Moreover, the massive inflation of government finance is thus far bolstering
the markets' perception of "moneyness" for tens of trillions of Treasuries,
agency debt, MBS, municipal, corporate and household debt securities, along
with another ten trillion or so of bank deposits and money fund liabilities.
This "bolstering" of "moneyness" is also likely central to the resilience of
the dollar.
But such extraordinary stabilization does not come without a heavy price. I am
firmly in the camp that believes that Washington is now trapped in a massive
inflation of government obligations - the latest round of historic credit
inflation captured clearly throughout the Q4 2008 "Flow of Funds" data. The
worst-case scenario unfolds when our creditors and the marketplace turn against
these government obligations.
WEEKLY WATCH
For the week, the Dow jumped 9.0% (down 17.7% y-t-d) and the S&P500 rallied
10.7% (down 16.2%). The Morgan Stanley Cyclicals surged 16.4% (down 30%), and
the Transports jumped 10.0% (down 31.6%). The S&P Homebuilding index rose
28.2% (down 6.0%), and the Morgan Stanley Retail index gained 15.4% (down
5.0%). The Morgan Stanley Consumer index advanced 8.4% (down 14.9%), and the
Utilities increased 1.3% (down 19.8%). The broader market rallied sharply. The
S&P400 Mid-Caps jumped 11.9% (down 15.2%), and the small cap Russell 2000
surged 12% (down 21.3%). The Nasdaq100 gained 9.8% (down 3.6%), and the Morgan
Stanley High Tech index jumped 11.3% (up 0.4%). The Semiconductors surged 12.9%
(up 3.7%), and the InteractiveWeek Internet index gained 8.5% (up 3.2%). The
Biotechs gained 6.9% (down 6.8%). Financials rallied spectacularly. The
Broker/Dealers surged 25.5% (down 7.8%), and the Banks rallied 37.4% (down
42.3%). Although Bullion declined $10, the HUI Gold index mustered a 0.9% gain
(down 4.9%).
One-month Treasury bill rates ended the week at 9 bps, and three-month bills
were at 21 bps. Two-year government yields were up one basis point to 0.93%.

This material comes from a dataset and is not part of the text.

First-principles data

Formula	Symmetry	Case	Theory	Shortest Sb–As distance around Sb (×4) [Å]	Radial force constant k_r between Sb and each of its 4 nearest As neighbours [eV/Å²]
zinc-blende AlAs	F-43m	Sb on Al's site, charge +2	DFT-r2SCAN	2.62	6.0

When the point defect Si_P in rhombohedral InGaPAs (R3m) (1 in 7) is calculated with PBEsol+D3(BJ) (remark: doubtful: it includes the strain energy of another functional's geometry), the energy of substitution is 1.73 eV. When Hg substituting for Al in Ga3AlAsP2Sb (Aem2) (1 in 4) is calculated with PET-MAD-S 1.6 (machine-learned potential), the energy of substitution is 1.56 eV. When the point defect Cl_N (next to 6 Ti) in trigonal HfTi₂N₃ (P3̄m1) (1 in 12) is calculated with vdW-DF-cx (remark: doubtful: it includes the strain energy of another functional's geometry), the energy of substitution is 3.38 eV. When the point defect Se_P (3-fold site) in monoclinic Au₂P₃ (C2/m) (1 in 18) is calculated with PBEsol, the energy of substitution is 1.14 eV. When the point defect Mo_W in tetragonal WO₃ (P4/nmm) (under -1% of biaxial strain in the (001) plane, 1 in 8) is calculated with PBE (remark: doubtful: it includes the strain energy of another functional's geometry), the energy of substitution is 0.81 eV. When the point defect Bi_Ge (site 1 of 3) in triclinic Ge₃Si₅ (P1) (1 in 12) is calculated with PW91 (remark: doubtful: it includes the strain energy of another functional's geometry), the energy of substitution is 1.55 eV. We ran rev-vdW-DF2 on the point defect Sb_Se (site 1 of 2) in orthorhombic W₃MoS₄Se₄ (Pmm2) (1 in 8) and found that its energy of substitution is 2.16 eV. We ran r²SCAN on a vanadium substitutional on Sn in monoclinic SnSi₂O₆ (C2) (1 in 4) (remark: doubtful: it includes the strain energy of another functional's geometry) and found that its energy of substitution is -2.67 eV. We ran PBEsol on the point defect O_As (8-fold site) in tetragonal RbZn₄As₃ (P4/mmm) (1 in 12) (remark: doubtful) and found that its energy of substitution is -1.08 eV. When the point defect Pb_La in tetragonal LaCuOSe (P4/nmm) (1 in 8) is calculated with LDA (remark: doubtful: it includes the strain energy of another functional's geometry), the energy of substitution is 5.76 eV. We ran PBE on the point defect Ga_Al (next to 5 Al and 7 Cu) in monoclinic Cu₃Al₄ (C2/m) (1 in 20) and found that its energy of substitution is 0.19 eV. When Ge substituting for P (next to 2 Al and 2 Ga) in Ga4Al4P3As5 (Pm) (1 in 6) is calculated with PBE+D3 (remark: doubtful: it includes the strain energy of another functional's geometry), the energy of substitution is 1.74 eV. We ran PET-OMat-S (machine-learned potential) on the point defect Pb_Zr (site 3 of 3) in monoclinic Zr₂TiN₃ (P2/m) (1 in 8) and found that its energy of substitution is 6.28 eV. We ran PET-OMat-S (machine-learned potential) on the point defect Pt_Ag in tetragonal MgAg (P4/mmm) (under +1.5% of biaxial strain in the (001) plane, 1 in 16) and found that its energy of substitution is -1.22 eV. When the point defect Tl_Sn in a sheet of SnSb₂Te₄ (under +1% of biaxial strain in its plane, 1 in 4) is calculated with PBE+D3(BJ) (remark: doubtful: it includes the strain energy of another functional's geometry), the energy of substitution is 0.56 eV. When the point defect Mn_Re in hexagonal Re₂C (P6₃/mmc) (1 in 16) is calculated with RPBE (remark: doubtful: it includes the strain energy of another functional's geometry), the energy of substitution is 0.36 eV.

Five year T-note yields were little changed at 1.82%. Ten-year yields increased
one basis point to 2.88%. Long-bond yields jumped 14 bps to 3.75%. The implied
yield on 3-month December '09 Eurodollars were little changed at 1.59%.
Benchmark Fannie MBS yields dropped 10 bps to 4.17%. The spread between
benchmark MBS and 10-year T-notes narrowed 9 to 127 bps. Agency 10-yr debt
spreads widened 4 to 78 bps. The 2-year dollar swap spread declined 8 to 69.25
bps; the 10-year dollar swap spread declined 1.5 to 23.5bps, and the 30-year
swap spread declined 1.25 to negative 33.5 bps. Corporate bond spreads
narrowed. An index of investment grade bond spreads narrowed 10 to 270 bps, and
an index of junk spreads narrowed 54 to 1,246 bps. GE Capital Credit default
swap prices narrowed about 250 bps to around 700 bps.
It was a big week for corporate debt sales. Investment grade issuance included
Bank of America $8.5 billion, GE Capital $6.5bn, Goldman Sachs $5.0bn, Morgan
Stanley $5.0bn, Boeing $1.85bn, Halliburton $2.0bn, Medtronic $1.25bn, CVS
Caremark $1.0bn, US Bank $750 million, Eaton $600 million, Union Bank $1.0bn,
Florida Power & Light $500 million, South Carolina E&G $535 million,
Disney $500 million, Sysco $500 million, Keycorp $430 million, Private Export
Funding $400 million, AND PG&E $350 million.
Junk issuers included Valero Energy $1.0bn, Dole Foods $350 mllion, Union
Electric $350 million, and Mystic RE $225 million.
International debt issues this week included Bank of England $2.0bn, ING Bank
$2.0bn, Inter-American Development Bank $1.0bn, African Development Bank $500
million, Digicel $335 million, and Oriental Bank & Trust $105 million.
U.K. 10-year gilt yields dropped 9 bps to 2.95%, while German bund yields
jumped 13 bps to 3.06%. The German DAX equities index surged 7.8% (down 17.8%).